We got together with friends to go for a walk last Saturday: an urban jaunt of six miles or so, starting from our homes in N16 (North London). We picked up the Capital Ring walk at the Castle Climbing Centre, stopping off to have a quick look at the thriving fruit and vegetable garden round the back. Part of this site is run by Growing Communities as part of its Patchwork Farm, and supplies salad to local organic eaterie the Fat Cat Cafe on Stoke Newington Church Street. On past the reservoirs and we followed the canal round to Finsbury Park, where local Transition Town group were holding some sort of event. We stop for a bit of cake (no tea, sadly) and soak up the optimistic face of local resilience.
On to the Parkland Walk. This is a disused railway line which has become a much-loved and well-used path for cyclists, walkers and runners.
This is where we met the Kübler-Ross change curve, restyled as an artwork helping Parkland Walk passers-by move "From ignorance to bliss... confronting the psychology of Peak Oil".
I've been impressed at how useful this model is in helping us to understand our reactions to climate change since being introduced to it in this context by David Ballard some years ago.
The artwork had the different stages at intervals along the path, each marked by a word and ceramic faces hanging down around it.
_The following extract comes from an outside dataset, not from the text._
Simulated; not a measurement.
{"formula": "Ni3(BO3)2", "space_group": "Pnnm", "property": "relaxed structure and ground state", "method": {"name": "r²SCANh", "program": "dft", "in_general": "The crystal is relaxed with density functional theory in a plane-wave PAW code, using r²SCANh, a hybrid of r²SCAN with a tenth of exact exchange, with spin. DFT starts from a learned potential's guess (PET-MAD or PET-OMat) where that lies near the starting structure, and from the starting structure too where the guess goes far. A few collinear magnetic orders are tried wherever a moment survives, and the relaxation keeps the starting symmetry unless such an order lowers it. All this is at 0 K, for perfectly ordered crystals, without zero-point energy, spin–orbit coupling, a Hubbard U or long-range dispersion forces. Here r²SCAN relaxes each crystal first and searches its magnetic orders. r²SCANh then relaxes it again on a coarser k-mesh, and its energy is corrected to the usual mesh by the change that r²SCAN shows between the two. That leaves an error of about 2 meV per atom in an insulator, and up to 20 in a metal. Where both functionals give a crystal no moments and a gap of over 0.15 eV, and r²SCAN shows that the coarser mesh displaces its structure, that is corrected in the same way.", "caveats": ["Elemental Ni's magnetic order and energy are in doubt, since its d orbitals have several states. In our tests in HSE06, a ferromagnet of lower symmetry lay 0.05 eV per atom below the cubic one that was compared."]}, "notes": ["Elemental Ni's magnetic order and energy are in doubt, since its d orbitals have several states. In our tests in HSE06, a ferromagnet of lower symmetry lay 0.05 eV per atom below the cubic one that was compared."], "structure": {"cell": {"a": 4.447, "b": 5.387, "c": 8.271}, "sites": [["Ni", "2a", 0, 0, 0], ["Ni", "4f", 0, 0.5, 0.1835], ["B", "4g", 0.4577, 0.2537, 0], ["O", "4g", 0.2462, 0.6764, 0], ["O", "8h", 0.201, 0.7016, 0.3595]], "relaxed_in": "r²SCANh", "starting_structure": "a measured one from the Crystallography Open Database", "before_relaxation": {"space_group": "Pnnm", "cell": {"a": 4.459, "b": 5.396, "c": 8.297}, "sites": [["Ni", "2a", 0, 0, 0], ["Ni", "4f", 0, 0.5, 0.1843], ["B", "4g", 0.4561, 0.2551, 0], ["O", "4g", 0.2489, 0.6757, 0], ["O", "8h", 0.2012, 0.7011, 0.3601]]}}, "values": {"volume_Å3_per_atom": 9.01, "density_g_per_cm3": 4.92, "formation_energy_eV_per_atom": -2.01, "band_gap_eV": 4.24, "least_direct_gap_eV": 4.34, "magnetic_order": "antiferromagnetic", "net_spin_moment_μB_per_formula_unit": 0.0, "largest_atomic_spin_moment_μB": 1.71}, "measured": ["Measured at an unlisted temperature: a = 4.459 Å, b = 5.396 Å and c = 8.297 Å (Zeitschrift für Kristallographie 166, 129, 1984; COD 9011451). The relaxed volume is 0.8% smaller. In the measured cell, the relaxed fractional coordinates put every atom within 0.02 Å of its measured place."], "notes_on_the_results": {"notes": ["Relaxed Ni₃(BO₃)₂: space group Pnnm, 22 atoms in the primitive cell, 9.01 Å³ per atom, 4.92 g/cm³", "Neighbours: Ni1 has 6 O (2 at 2.06 and 4 at 2.07 Å) [NiO₆ octahedron, angles 68 to 112°]. Ni2 has 6 O (2 at 2.02, 2 at 2.10 and 2 at 2.12 Å) [NiO₆ octahedron, angles 82 to 105°]. B has 3 O (1 at 1.37 and 2 at 1.39 Å). O1 has 1 B at 1.37 Å and 3 Ni (1 at 2.06 and 2 at 2.10 Å). O2 has 1 B at 1.39 Å and 3 Ni (1 at 2.02, 1 at 2.07 and 1 at 2.12 Å). The shortest Ni–Ni distance is 3.04 Å.", "Formation energy: −2.010 eV per atom, from ferromagnetic fcc Ni (space group Fm-3m), α-rhombohedral B (space group R-3m) and O₂ molecules.", "Magnetism: antiferromagnetic, with no net moment. Spins are parallel out to 3.09 Å, and opposed in half of the Ni1–Ni2 pairs at 3.43 Å and in half of the Ni2–Ni2 pairs at 3.66 Å. The moments within atomic spheres, whose radii are about 0.4 of each atom's shortest bond and so grow with it, are Ni1 ±1.68; Ni2 ±1.71; O1 ±0.08; O2 ±0.09 and ±0.04 μB. r²SCAN searched the magnetic orders from 25 collinear starts, and its best with opposed spins was then relaxed in r²SCANh, as were parallel spins. In r²SCANh it lies 4.4 meV per Ni below them. In r²SCAN itself, the best order with opposed spins lies 8.9 meV per Ni below parallel spins.", "r²SCAN had relaxed the crystal to 9.03 Å³ per atom.", "Band gap (r²SCANh): 4.24 eV, indirect. The least direct gap is 4.34 eV. That is in the zone of the magnetic cell, which is twice as large as the crystal's primitive cell and folds its bands. On this structure r²SCAN's gap is 2.51 eV, and its least direct gap is 2.58 eV."]}, "run_times": {"this_calculation": ["r²SCAN single point, 22 runs: from 12 s (22 atoms, 36 k-points, light settings) to 2.1 min (44 atoms, 16 k-points, spin-polarised, light settings) on 4 vCPUs (AMD EPYC), summing to 17 min.", "r²SCAN single point, 12 runs (spin-polarised): from 11 s (44 atoms, 16 k-points, light settings) to 76 s (44 atoms, 120 k-points) on 16 vCPUs, summing to 5.4 min.", "r²SCAN relaxation, 2 runs (spin-polarised): 82 s (22 atoms, 48 k-points, 5 steps) and 3.6 min (44 atoms, 120 k-points, 4 steps) on 16 vCPUs (Intel Xeon).", "r²SCANh single point, 2 runs (44 atoms, 24 k-points, spin-polarised): 4.3 to 12 min each on 32 vCPUs.", "r²SCANh single point, 2 runs (22 atoms, 48 k-points, spin-polarised): 2.2 to 2.9 min each on 16 vCPUs (AMD EPYC).", "PBEsol+U single point, 2 runs (spin-polarised): 19 s (22 atoms, 18 k-points) and 26 s (44 atoms, 9 k-points) on 4 vCPUs (Intel Xeon).", "r²SCANh relaxation (44 atoms, 24 k-points, spin-polarised, 4 steps): 9.4 min on 32 vCPUs (AMD EPYC).", "r²SCANh relaxation (22 atoms, 48 k-points, spin-polarised, 4 steps): 5.8 min on 16 vCPUs (Intel Xeon).", "r²SCAN single point with band energies, 3 runs (44 atoms, 120 k-points, spin-polarised): from 49 s (bands at 17 k-points) to 87 s (bands at 66 k-points) on 16 vCPUs (AMD EPYC), summing to 3.7 min.", "r²SCANh single point with band energies (44 atoms, 24 k-points, bands at 5 k-points, spin-polarised): 13 min on 32 vCPUs (Intel Xeon).", "Together these used 28 vCPU-hours."]}}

Enjoy this selection.
Our little party responded to this conversation piece. It was a chance to explain Peak Oil, and discuss its likely consequences. We also pondered the different ways you might "accept" climate change.
I was reminded once again about how much of my work at the moment is about adapting to climate change (for example, facilitating stakeholder workshops about managed realignment at Medmerry and a separate stakeholder engagement process of UK's first Climate Change Risk Assessment).
It was a chance to discuss terminal illness and debate the validity of the change curve. And we also wondered about the ceramic faces - which of them embodied the stages most convincingly?